Your 30 June checklist...

Boost Your Super Before 30 June: What You Need to Know

With the financial year drawing to a close, there’s still time to consider ways to grow your superannuation balance. Even a small contribution before 30 June can significantly enhance your retirement savings over time, thanks to the power of compounding.

Here are five key strategies to consider—subject to eligibility and contribution limits:

1. Concessional (Before-Tax) Contributions
You can contribute up to $30,000 in concessional (pre-tax) contributions per financial year. This includes your employer’s Superannuation Guarantee contributions and any voluntary pre-tax contributions you make.

These contributions are taxed at 15%, potentially lower than your marginal tax rate. If you haven’t reached the cap, consider contributing more via salary sacrifice or direct deposit (using after-tax income and then claiming a tax deduction). To claim a deduction, submit a notice to your super fund and receive acknowledgment before lodging your tax return.

Be aware of fund processing cut-offs—many super funds set a deadline in mid-June. Exceeding the $30,000 cap may result in additional tax, so be sure to tally all contributions, including those from your employer.

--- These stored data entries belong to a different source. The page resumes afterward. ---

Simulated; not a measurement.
{"formula": "MgVO3", "space_group": "Cmcm", "property": "Bader charges", "method": {"name": "r²SCAN+U (U = 1 eV on V), with Bader's analysis of the density", "program": "our DFT code", "known_error": "In our tests on over 100 crystals, our DFT code's and VASP's mean charges of an element differed by 0.01 e in the median, and by about 0.3 e at most, in perchlorates, where our DFT code's match a calculation with all the electrons."}, "notes": ["Sites are numbered by element in the order of the structure's list, and are given only where an element's atoms differ by 0.05 e or more.", "A Bader charge is not an oxidation state: in a salt it's usually smaller, and in an alloy it also counts how the atoms share the space.", "Our own script averages the atoms' charges, and gives any maximum of the density on a bond between two like atoms of a non-metal or metalloid to those atoms.", "The remaining notes are on the crystal's structure and ground state.", "r²SCAN+U can choose the wrong magnetic order, or give one to a crystal that really has none.", "A U can give moments to a compound with one d electron that really has none, as it does the metal SrVO₃, and VO₂, whose ions really pair."], "caution": "The crystal's structure or ground state is in some doubt; see the notes after the results.", "structure": {"cell": {"a": 5.258, "b": 10.106, "c": 5.228}, "sites": [["Mg", "4c", 0, 0.0744, 0.25], ["V", "4c", 0, 0.4294, 0.25], ["O", "4c", 0, 0.2662, 0.25], ["O", "8e", 0.2623, 0, 0]], "relaxed_in": "r²SCAN+U (U = 1 eV on V)", "starting_structure": "a calculated one from the Materials Project"}, "values": {"mean_charges_e": {"Mg": 1.76, "V": 2.14, "O": -1.3}, "charges_of_unlike_sites_e": {"O1": -1.13, "O2": -1.39}, "mean_basin_volumes_Å3": {"Mg": 5.0, "V": 8.0, "O": 17.9}}, "ground_state": {"method": "r²SCAN+U", "program": "our DFT code", "energy_above_hull_meV_per_atom": 0, "magnetic_order": "antiferromagnetic", "kind_of_order_is_decided_in_this_method": false}, "notes_on_the_results": {"notes": ["The basins leave out 4% of the cell, where the density is under 0.001 electrons per bohr³.", "The remaining notes are on the crystal's structure and ground state.", "The magnetic order is undecided, since the lowest states are too close to rank with confidence.", "The gap depends on the order: in r²SCAN+U and on the same k-points, another state, with a net moment of 1.0 μB per formula unit, has a gap that is 0.14 eV narrower."]}, "run_times": {"this_property": ["Our DFT code, r²SCAN+U single point with Bader charges (20 atoms, 144 k-points, spin-polarised): 35 s on 16 vCPUs (AMD EPYC)."]}}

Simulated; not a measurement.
{"formula": "Y3AgSiS7", "space_group": "P6_3", "property": "elastic stiffness", "method": {"name": "r²SCAN, from the stresses under strains of about 1% with the atoms relaxed, at 0 K", "program": "dft", "known_error": "In our tests of r²SCAN on semiconductors and insulators without moments, the bulk modulus was typically 6% from the measured one (167 crystals), and the shear modulus 4%, mostly too high (57)."}, "notes": ["The constants are the independent ones, in Voigt's notation, with x along a and y in the plane of a and b.", "The first three moduli are a polycrystal's, as Hill's means of Reuss's and Voigt's bounds, and they give the sound speeds and the Debye temperature. The hydrostatic bulk modulus is a single crystal's, in the limit of zero pressure. The minimum conductivity is Cahill's estimate of what vibrations alone would carry in the same solid fully disordered, at high temperature, and isn't the crystal's.", "An elastically stable crystal can still have unstable vibrations.", "The remaining notes are on the crystal's structure and ground state.", "r²SCAN puts Cu's and Ag's filled d levels too high, so such a compound's gap is typically 0.6 to 1.1 eV too narrow, and can close."], "values": {"bulk_modulus_GPa": 72.5, "shear_modulus_GPa": 35.3, "young_modulus_GPa": 91.2, "poisson_ratio": 0.29, "elastically_stable": true, "elastic_constants_GPa": {"C11": 120, "C12": 41.3, "C13": 55.3, "C33": 109, "C44": 36.9}, "density_g_per_cm3": 4.2, "hydrostatic_bulk_modulus_GPa": 72.5, "bulk_modulus_bounds_GPa": [72.5, 72.5], "shear_modulus_bounds_GPa": [35.0, 35.7], "universal_anisotropy_index": 0.11, "bulk_over_shear_modulus": 2.05, "young_moduli_along_x_y_z_GPa": [89.8, 89.8, 71.0], "linear_compressibilities_along_x_y_z_per_TPa": [4.69, 4.69, 4.41], "longitudinal_sound_speed_km_per_s": 5.33, "transverse_sound_speed_km_per_s": 2.9, "mean_sound_speed_km_per_s": 3.24, "debye_temperature_K": 351, "minimum_lattice_thermal_conductivity_W_per_m_K": 0.82}, "structure": {"cell": {"a": 10.05, "c": 5.665}, "sites": [["Ag", "2a", 0, 0, 0], ["Y", "6c", 0.1284, 0.361, 0.431], ["Si", "2b", "1/3", "2/3", 0.8389], ["S", "2b", "1/3", "2/3", 0.2097], ["S", "6c", 0.0994, 0.2731, 0.9568], ["S", "6c", 0.1106, 0.5865, 0.689]], "relaxed_in": "r²SCAN", "starting_structure": "a guess, made by putting other elements into another crystal's structure, and relaxing or resizing it with learned potentials"}, "ground_state": {"method": "r²SCAN", "program": "dft", "energy_above_hull_meV_per_atom": 11, "magnetic_order": "none"}, "run_times": {"this_property": ["r²SCAN relaxation in a fixed cell for the elastic constants, 5 runs (24 atoms, 45 k-points): from 17 s (4 steps) to 51 s (5 steps) on 16 vCPUs (AMD EPYC), summing to 2.8 min."]}}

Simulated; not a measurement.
{"formula": "Eu2CuGe4O12", "space_group": "P-1", "property": "Bader charges", "method": {"name": "r²SCAN+U (U = 3 eV on Cu), with Bader's analysis of the density", "program": "our DFT code", "known_error": "In our tests on over 100 crystals, our DFT code's and VASP's mean charges of an element differed by 0.01 e in the median, and by about 0.3 e at most, in perchlorates, where our DFT code's match a calculation with all the electrons."}, "notes": ["Sites are numbered by element in the order of the structure's list, and are given only where an element's atoms differ by 0.05 e or more.", "A Bader charge is not an oxidation state: in a salt it's usually smaller, and in an alloy it also counts how the atoms share the space.", "Our own script averages the atoms' charges, and gives any maximum of the density on a bond between two like atoms of a non-metal or metalloid to those atoms.", "The remaining notes are on the crystal's structure and ground state.", "r²SCAN puts Eu's filled 4f levels too high, which narrows the gap of a compound of divalent Eu or closes it, and its volume can be 5% too small. It also binds trivalent Eu too weakly, by about 0.6 eV for each Eu atom beyond its usual error, in our test against measurement.", "Beside the open 4f shell of trivalent Ce, Eu or Yb, the gap in r²SCAN+U usually opens at the 4f levels, and was 4 to 8 times too narrow in our tests on five oxides.", "r²SCAN+U can choose the wrong magnetic order, or give one to a crystal that really has none."], "caution": "The crystal's structure or ground state is in some doubt; see the notes after the results.", "values": {"mean_charges_e": {"Eu": 2.18, "Cu": 1.29, "Ge": 2.49, "O": -1.3}, "charges_of_unlike_sites_e": {"O1": -1.31, "O2": -1.32, "O3": -1.27, "O4": -1.28, "O5": -1.28, "O6": -1.34}, "mean_basin_volumes_Å3": {"Eu": 15.3, "Cu": 10.7, "Ge": 7.9, "O": 15.5}}, "structure": {"cell": {"a": 4.889, "b": 7.329, "c": 8.123, "alpha": 66.18, "beta": 86.34, "gamma": 76.67}, "sites": [["Eu", "2i", 0.0445, 0.7712, 0.4482], ["Cu", "1a", 0, 0, 0], ["Ge", "2i", 0.4186, 0.3851, 0.7995], ["Ge", "2i", 0.4547, 0.1747, 0.2161], ["O", "2i", 0.2175, 0.4219, 0.6162], ["O", "2i", 0.2281, 0.0691, 0.3826], ["O", "2i", 0.2534, 0.7751, 0.1867], ["O", "2i", 0.2495, 0.9985, 0.8026], ["O", "2i", 0.259, 0.3066, 0.0093], ["O", "2i", 0.4292, 0.6493, 0.7208]], "relaxed_in": "r²SCAN+U (U = 3 eV on Cu)", "starting_structure": "a calculated one from the Alexandria database"}, "ground_state": {"method": "r²SCAN+U", "program": "our DFT code", "energy_above_hull_meV_per_atom": 29, "magnetic_order": "ferromagnetic", "kind_of_order_is_decided_in_this_method": false}, "notes_on_the_results": {"notes": ["The remaining notes are on the crystal's structure and ground state.", "Its Eu has a moment of about 6 μB, which marks it as trivalent, or nearly so. The real trivalent ion has no moment in its ground state, since its orbital moment, which is left out here, cancels its spin. r²SCAN+U also puts its one empty majority-spin 4f level at or just above the Fermi level, which closes any real gap or makes it far too narrow.", "The magnetic order is undecided, since the lowest states are too close to rank with confidence.", "The gap depends on the order: in r²SCAN+U and on the same k-points, another state, with opposed spins and no net moment, has a gap that is 0.14 eV wider."]}, "run_times": {"this_property": ["Our DFT code, r²SCAN+U single point with Bader charges (19 atoms, 160 k-points, spin-polarised): 3.9 min on 16 vCPUs (Intel Xeon)."]}}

2. Carry-Forward (Catch-Up) Contributions
If your super balance was under $500,000 on 30 June of the previous year and you haven’t fully used your concessional cap in past years, you may carry forward unused amounts for up to five years. For instance, if you contributed $15,000 in 2019–20 (when the cap was $25,000), you could carry forward the $10,000 unused portion and contribute up to $40,000 this year.

Check your carry-forward balance through the ATO’s online services via myGov.

3. Non-Concessional (After-Tax) Contributions
These contributions are made from after-tax income and are not tax-deductible. The current cap is $120,000 per year. However, under the “three-year bring-forward rule,” you may contribute up to $360,000 in one year and forgo further non-concessional contributions for the next two years.

If contributing more than $360,000, consider maximizing your $120,000 cap before 30 June, then using the bring-forward rule from 1 July to contribute more. Seek advice, as rules vary depending on your circumstances.

4. Home Downsizer Contributions
If you’re 55 or older, you may contribute up to $300,000 from the sale of your principal residence—$600,000 for couples—into your super, outside of the regular contribution caps. Your home must have been owned for at least 10 years and must meet ATO criteria (not a caravan or houseboat). The contribution must be made within 90 days of settlement, though extensions may apply.

5. Spouse Contributions
You can either:

  • Split your concessional contributions to your spouse’s super after year-end (if they’re under 65 and not retired), or

  • Make a non-concessional contribution directly to their super, possibly qualifying for a tax offset.

Ensure your fund allows contribution splitting and refer to ATO guidelines for forms and eligibility.

Consider Professional Advice
Superannuation rules are complex, with age-based and contribution-specific caps. Exceeding limits can result in tax penalties. A licensed financial adviser can help tailor the best strategy for your goals.